The unparalleled advance of the Internet in the modern era has lead to vast new opportunities for marketers in the digital realm. The fusion of information technology and access to the Internet has acted as a catalyst for software based algorithms which purport to closely match online media content to highly targeted advertising. The adoption of cookie-based tracking technologies combined with internet protocol address geotargeting has allowed online advertising to be refined to such a degree that relevant and accurate advertising can be matched to any content that any particular Internet user is viewing at any particular time.

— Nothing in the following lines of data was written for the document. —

First-principles data

Al(N(CH3)2)3 adsorbed on Al/Co-terminated CoAl(110) / detailed balance with unit sticking on optB88-vdW//rev-vdW-DF2 (remark: the same calculation in rev-vdW-DF2 missed its lab check on binding energies) / base-10 logarithm of the desorption rate constant in s⁻¹ at 200 °C -8.9 / base-10 logarithm of the desorption rate constant in s⁻¹ at 300 °C -4.0 / base-10 logarithm of the desorption rate constant in s⁻¹ at 400 °C -0.7
Cu(P(CH3)3)Cp adsorbed on Cu(111) / detailed balance with unit sticking on rev-vdW-DF2 (remark: this method missed its lab check on binding energies) / base-10 logarithm of the desorption rate constant in s⁻¹ at 200 °C 5.0 / base-10 logarithm of the desorption rate constant in s⁻¹ at 300 °C 7.2 / base-10 logarithm of the desorption rate constant in s⁻¹ at 400 °C 8.6
adsorbed SiF3CH3 on Si-terminated CoSi2(111) / detailed balance with unit sticking on optB88-vdW//rev-vdW-DF2 (remark: the same calculation in rev-vdW-DF2 missed its lab check on binding energies) / base-10 logarithm of the desorption rate constant in s⁻¹ at 200 °C 12.1 / base-10 logarithm of the desorption rate constant in s⁻¹ at 300 °C 12.6 / base-10 logarithm of the desorption rate constant in s⁻¹ at 400 °C 12.9
AlH2(N(CH3)2) adsorbed on Al/Ni-terminated NiAl(110) / detailed balance with unit sticking on r2SCAN+rVV10//rev-vdW-DF2 (remark: the same calculation in rev-vdW-DF2 missed its lab check on binding energies) / base-10 logarithm of the desorption rate constant in s⁻¹ at 200 °C -10.8 / base-10 logarithm of the desorption rate constant in s⁻¹ at 300 °C -5.8 / base-10 logarithm of the desorption rate constant in s⁻¹ at 400 °C -2.3
BCl3/Mo(111) adsorption system / detailed balance with unit sticking on rev-vdW-DF2 (remark: this method missed its lab check on binding energies) / base-10 logarithm of the desorption rate constant in s⁻¹ at 200 °C -10.8 / base-10 logarithm of the desorption rate constant in s⁻¹ at 300 °C -6.2 / base-10 logarithm of the desorption rate constant in s⁻¹ at 400 °C -3.0
SiF3I adsorbed at the Si-terminated (011) face of MnP-structured RhSi, with axes b < a < c / detailed balance with unit sticking on optB88-vdW//rev-vdW-DF2 (remark: the same calculation in rev-vdW-DF2 missed its lab check on binding energies) / base-10 logarithm of the desorption rate constant in s⁻¹ at 200 °C 11.1 / base-10 logarithm of the desorption rate constant in s⁻¹ at 300 °C 11.9 / base-10 logarithm of the desorption rate constant in s⁻¹ at 400 °C 12.4
adsorbed Al(C2H5)2(CH3O) on Al-terminated Al3Ta(110) / detailed balance with unit sticking on RPBE//rev-vdW-DF2 (remark: the same calculation in rev-vdW-DF2 missed its lab check on binding energies; some starts fell apart, so it may be short-lived) / base-10 logarithm of the desorption rate constant in s⁻¹ at 200 °C 10.8 / base-10 logarithm of the desorption rate constant in s⁻¹ at 300 °C 12.2 / base-10 logarithm of the desorption rate constant in s⁻¹ at 400 °C 13.2
SiFI3 on the Si-terminated C49-TiSi2(021) surface (a < c < b) / detailed balance with unit sticking on rev-vdW-DF2 (remark: this method missed its lab check on binding energies; some starts fell apart, so it may be short-lived) / base-10 logarithm of the desorption rate constant in s⁻¹ at 200 °C 11.9 / base-10 logarithm of the desorption rate constant in s⁻¹ at 300 °C 12.8 / base-10 logarithm of the desorption rate constant in s⁻¹ at 400 °C 13.3
CH3CH2CH2CH3 adsorbed on Si-terminated Mo3Si(110) / detailed balance with unit sticking on rev-vdW-DF2 (remark: this method missed its lab check on binding energies) / base-10 logarithm of the desorption rate constant in s⁻¹ at 200 °C 11.8 / base-10 logarithm of the desorption rate constant in s⁻¹ at 300 °C 12.4 / base-10 logarithm of the desorption rate constant in s⁻¹ at 400 °C 12.8
adsorbed NH3 on Si-terminated NiSi2(111) / detailed balance with unit sticking on rev-vdW-DF2 (remark: this method missed its lab check on binding energies) / base-10 logarithm of the desorption rate constant in s⁻¹ at 200 °C 8.1 / base-10 logarithm of the desorption rate constant in s⁻¹ at 300 °C 9.3 / base-10 logarithm of the desorption rate constant in s⁻¹ at 400 °C 10.1
SiH2Br2 adsorbed on Si-terminated tetragonal WSi2(112) / detailed balance with unit sticking on optB88-vdW//rev-vdW-DF2 (remark: the same calculation in rev-vdW-DF2 missed its lab check on binding energies) / base-10 logarithm of the desorption rate constant in s⁻¹ at 200 °C 11.2 / base-10 logarithm of the desorption rate constant in s⁻¹ at 300 °C 12.0 / base-10 logarithm of the desorption rate constant in s⁻¹ at 400 °C 12.5
atomic iodine adsorbed on CoSi(100) exposing both Co and Si atoms / detailed balance with unit sticking on rev-vdW-DF2 (remark: this method missed its lab check on binding energies) / base-10 logarithm of the desorption rate constant in s⁻¹ at 200 °C -14.5 / base-10 logarithm of the desorption rate constant in s⁻¹ at 300 °C -9.5 / base-10 logarithm of the desorption rate constant in s⁻¹ at 400 °C -6.1
CH2CHCCH/Rh(211) adsorption system / detailed balance with unit sticking on optB88-vdW//rev-vdW-DF2 (remark: the same calculation in rev-vdW-DF2 missed its lab check on binding energies) / base-10 logarithm of the desorption rate constant in s⁻¹ at 200 °C -19.6 / base-10 logarithm of the desorption rate constant in s⁻¹ at 300 °C -12.9 / base-10 logarithm of the desorption rate constant in s⁻¹ at 400 °C -8.1
TaBr3 adsorbed on Si-terminated TaSi2(10-12) / detailed balance with unit sticking on r2SCAN+rVV10//rev-vdW-DF2 (remark: the same calculation in rev-vdW-DF2 missed its lab check on binding energies; the surface itself rearranges) / base-10 logarithm of the desorption rate constant in s⁻¹ at 200 °C -30.5 / base-10 logarithm of the desorption rate constant in s⁻¹ at 300 °C -21.9 / base-10 logarithm of the desorption rate constant in s⁻¹ at 400 °C -15.9
adsorbed CH2CHCCH on the Si-terminated (011) facet of PtSi (axes chosen so that b < a < c) / detailed balance with unit sticking on optB88-vdW//rev-vdW-DF2 (remark: the same calculation in rev-vdW-DF2 missed its lab check on binding energies) / base-10 logarithm of the desorption rate constant in s⁻¹ at 200 °C -10.8 / base-10 logarithm of the desorption rate constant in s⁻¹ at 300 °C -5.7 / base-10 logarithm of the desorption rate constant in s⁻¹ at 400 °C -2.1
AlH2Cl on Al/Ir-terminated IrAl(110) / detailed balance with unit sticking on rev-vdW-DF2 (remark: this method missed its lab check on binding energies; a bond is so stretched that an adsorbate may be little more than its pieces) / base-10 logarithm of the desorption rate constant in s⁻¹ at 200 °C -21.0 / base-10 logarithm of the desorption rate constant in s⁻¹ at 300 °C -14.5 / base-10 logarithm of the desorption rate constant in s⁻¹ at 400 °C -10.0
N(CH3)3/Co(0001) adsorption system / detailed balance with unit sticking on r2SCAN+rVV10//rev-vdW-DF2 (remark: the same calculation in rev-vdW-DF2 missed its lab check on binding energies) / base-10 logarithm of the desorption rate constant in s⁻¹ at 200 °C 4.7 / base-10 logarithm of the desorption rate constant in s⁻¹ at 300 °C 6.8 / base-10 logarithm of the desorption rate constant in s⁻¹ at 400 °C 8.2
adsorbed MoBr3 on Si-terminated tetragonal MoSi2(112) / detailed balance with unit sticking on RPBE//rev-vdW-DF2 (remark: the same calculation in rev-vdW-DF2 missed its lab check on binding energies) / base-10 logarithm of the desorption rate constant in s⁻¹ at 200 °C -19.7 / base-10 logarithm of the desorption rate constant in s⁻¹ at 300 °C -13.1 / base-10 logarithm of the desorption rate constant in s⁻¹ at 400 °C -8.4
AlH2(acac) on Ni(111), acac: acetylacetonate / detailed balance with unit sticking on optB88-vdW//rev-vdW-DF2 (remark: the same calculation in rev-vdW-DF2 missed its lab check on binding energies; a bond is so stretched that an adsorbate may be little more than its pieces; a pose with a barely broken bond is lower; some starts fell apart, so it may be short-lived) / base-10 logarithm of the desorption rate constant in s⁻¹ at 200 °C -3.3 / base-10 logarithm of the desorption rate constant in s⁻¹ at 300 °C 0.5 / base-10 logarithm of the desorption rate constant in s⁻¹ at 400 °C 3.2
AlCl3 adsorbed on the Al-terminated (110) surface of γ-TiAl / detailed balance with unit sticking on optB88-vdW//rev-vdW-DF2 (remark: the same calculation in rev-vdW-DF2 missed its lab check on binding energies) / base-10 logarithm of the desorption rate constant in s⁻¹ at 200 °C -4.1 / base-10 logarithm of the desorption rate constant in s⁻¹ at 300 °C -0.5 / base-10 logarithm of the desorption rate constant in s⁻¹ at 400 °C 1.9
Ni(tmeda)Cl2 adsorbed on Ni/Si-terminated NiSi(010) (axes b < a < c), tmeda: tetramethylethylenediamine / detailed balance with unit sticking on optB88-vdW//rev-vdW-DF2 (remark: the same calculation in rev-vdW-DF2 missed its lab check on binding energies; some starts fell apart, so it may be short-lived) / base-10 logarithm of the desorption rate constant in s⁻¹ at 200 °C -14.0 / base-10 logarithm of the desorption rate constant in s⁻¹ at 300 °C -8.5 / base-10 logarithm of the desorption rate constant in s⁻¹ at 400 °C -4.7
RuCl4 on Ru/Si-terminated RuSi(110) (CsCl prototype) / detailed balance with unit sticking on rev-vdW-DF2 (remark: this method missed its lab check on binding energies) / base-10 logarithm of the desorption rate constant in s⁻¹ at 200 °C -27.2 / base-10 logarithm of the desorption rate constant in s⁻¹ at 300 °C -19.4 / base-10 logarithm of the desorption rate constant in s⁻¹ at 400 °C -13.8
N2 adsorbed on Ir(211) / detailed balance with unit sticking on r2SCAN+rVV10//rev-vdW-DF2 (remark: the same calculation in rev-vdW-DF2 missed its lab check on binding energies) / base-10 logarithm of the desorption rate constant in s⁻¹ at 200 °C 3.8 / base-10 logarithm of the desorption rate constant in s⁻¹ at 300 °C 5.8 / base-10 logarithm of the desorption rate constant in s⁻¹ at 400 °C 7.1
C2H4 adsorbed on Si-terminated IrSi(011) (axes b < a < c) / detailed balance with unit sticking on rev-vdW-DF2 (remark: this method missed its lab check on binding energies) / base-10 logarithm of the desorption rate constant in s⁻¹ at 200 °C 5.3 / base-10 logarithm of the desorption rate constant in s⁻¹ at 300 °C 7.4 / base-10 logarithm of the desorption rate constant in s⁻¹ at 400 °C 8.8
CH3CCH adsorbed on Al-terminated theta-CuAl2(001) / detailed balance with unit sticking on optB88-vdW//rev-vdW-DF2 (remark: the same calculation in rev-vdW-DF2 missed its lab check on binding energies) / base-10 logarithm of the desorption rate constant in s⁻¹ at 200 °C -6.3 / base-10 logarithm of the desorption rate constant in s⁻¹ at 300 °C -2.3 / base-10 logarithm of the desorption rate constant in s⁻¹ at 400 °C 0.6
Si3H8 adsorbed on Sc/Si-terminated ScSi(010) (axes c < a < b) / detailed balance with unit sticking on rev-vdW-DF2 (remark: this method missed its lab check on binding energies; some starts fell apart, so it may be short-lived) / base-10 logarithm of the desorption rate constant in s⁻¹ at 200 °C -4.9 / base-10 logarithm of the desorption rate constant in s⁻¹ at 300 °C -0.6 / base-10 logarithm of the desorption rate constant in s⁻¹ at 400 °C 2.4
adsorbed Al(C2H5)Cl2 on Al-terminated Al3Ti(110) / detailed balance with unit sticking on optB88-vdW//rev-vdW-DF2 (remark: the same calculation in rev-vdW-DF2 missed its lab check on binding energies) / base-10 logarithm of the desorption rate constant in s⁻¹ at 200 °C -1.2 / base-10 logarithm of the desorption rate constant in s⁻¹ at 300 °C 2.0 / base-10 logarithm of the desorption rate constant in s⁻¹ at 400 °C 4.3
surface-bound HfCl3 on (210)-oriented HfSi (silicon termination, axial lengths b < c < a) / detailed balance with unit sticking on r2SCAN+rVV10//rev-vdW-DF2 (remark: the same calculation in rev-vdW-DF2 missed its lab check on binding energies) / base-10 logarithm of the desorption rate constant in s⁻¹ at 200 °C -24.1 / base-10 logarithm of the desorption rate constant in s⁻¹ at 300 °C -16.9 / base-10 logarithm of the desorption rate constant in s⁻¹ at 400 °C -11.8
N2* on the N-terminated ε-TaN(10-11) surface / detailed balance with unit sticking on RPBE//rev-vdW-DF2 (remark: the same calculation in rev-vdW-DF2 missed its lab check on binding energies) / base-10 logarithm of the desorption rate constant in s⁻¹ at 200 °C 7.2 / base-10 logarithm of the desorption rate constant in s⁻¹ at 300 °C 8.8 / base-10 logarithm of the desorption rate constant in s⁻¹ at 400 °C 10.0
cyclo[C(CH2)CHCHCHCH] adsorbed on Ni-terminated δ-Ni2Si(100) (axes b < a < c) / detailed balance with unit sticking on optB88-vdW//rev-vdW-DF2 (remark: the same calculation in rev-vdW-DF2 missed its lab check on binding energies) / base-10 logarithm of the desorption rate constant in s⁻¹ at 200 °C -9.1 / base-10 logarithm of the desorption rate constant in s⁻¹ at 300 °C -4.4 / base-10 logarithm of the desorption rate constant in s⁻¹ at 400 °C -1.1
Rh(CH2CHCH2)(CO)2 adsorbed on Al/Rh-terminated RhAl(110) / detailed balance with unit sticking on RPBE//rev-vdW-DF2 (remark: the same calculation in rev-vdW-DF2 missed its lab check on binding energies) / base-10 logarithm of the desorption rate constant in s⁻¹ at 200 °C 3.7 / base-10 logarithm of the desorption rate constant in s⁻¹ at 300 °C 6.3 / base-10 logarithm of the desorption rate constant in s⁻¹ at 400 °C 8.1
CH3 on Si/Ti-terminated Ti5Si3(0001) / detailed balance with unit sticking on r2SCAN+rVV10//rev-vdW-DF2 (remark: the same calculation in rev-vdW-DF2 missed its lab check on binding energies; run without spin, with rev-vdW-DF2's change with spin added; the program warned about an electronic state) / base-10 logarithm of the desorption rate constant in s⁻¹ at 200 °C -15.5 / base-10 logarithm of the desorption rate constant in s⁻¹ at 300 °C -9.9 / base-10 logarithm of the desorption rate constant in s⁻¹ at 400 °C -5.9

Evidently, an important facet of this technology is the critical reliance of text based inputs in order to interpret and decipher the particular content being viewed. The fundamental dependence on text interpretation by advertising algorithms has lead to significant judicial confusion regarding the permitted use and manipulation of such text in the context of trademarked terms. The conflicting legal paradigm is the apparent statutory authority provided by trademark legislation which purports to provide the registered owner of a trademark exclusive rights over a sign for the goods and/or services in which it is registered — against the use of such a mark by advertising systems as a contextual input driver in order to accurately correlate the most appropriate advertising content to the inputted term. To further complicate this paradigm, the usage of trademark terms must be categorised into two distinct and separate groupings — those terms which are driven by direct user-input — entered into search engine interfaces which then render search results correlated with relevant search advertising — and those that are automatically extracted by advertising systems from the web page meta data layer.
This latter category usually couples a machine algorithmic approach with human assisted text identification — commonly referred to as meta tagging — for the purposes of enhanced content interpretation which augments the advertising matching process.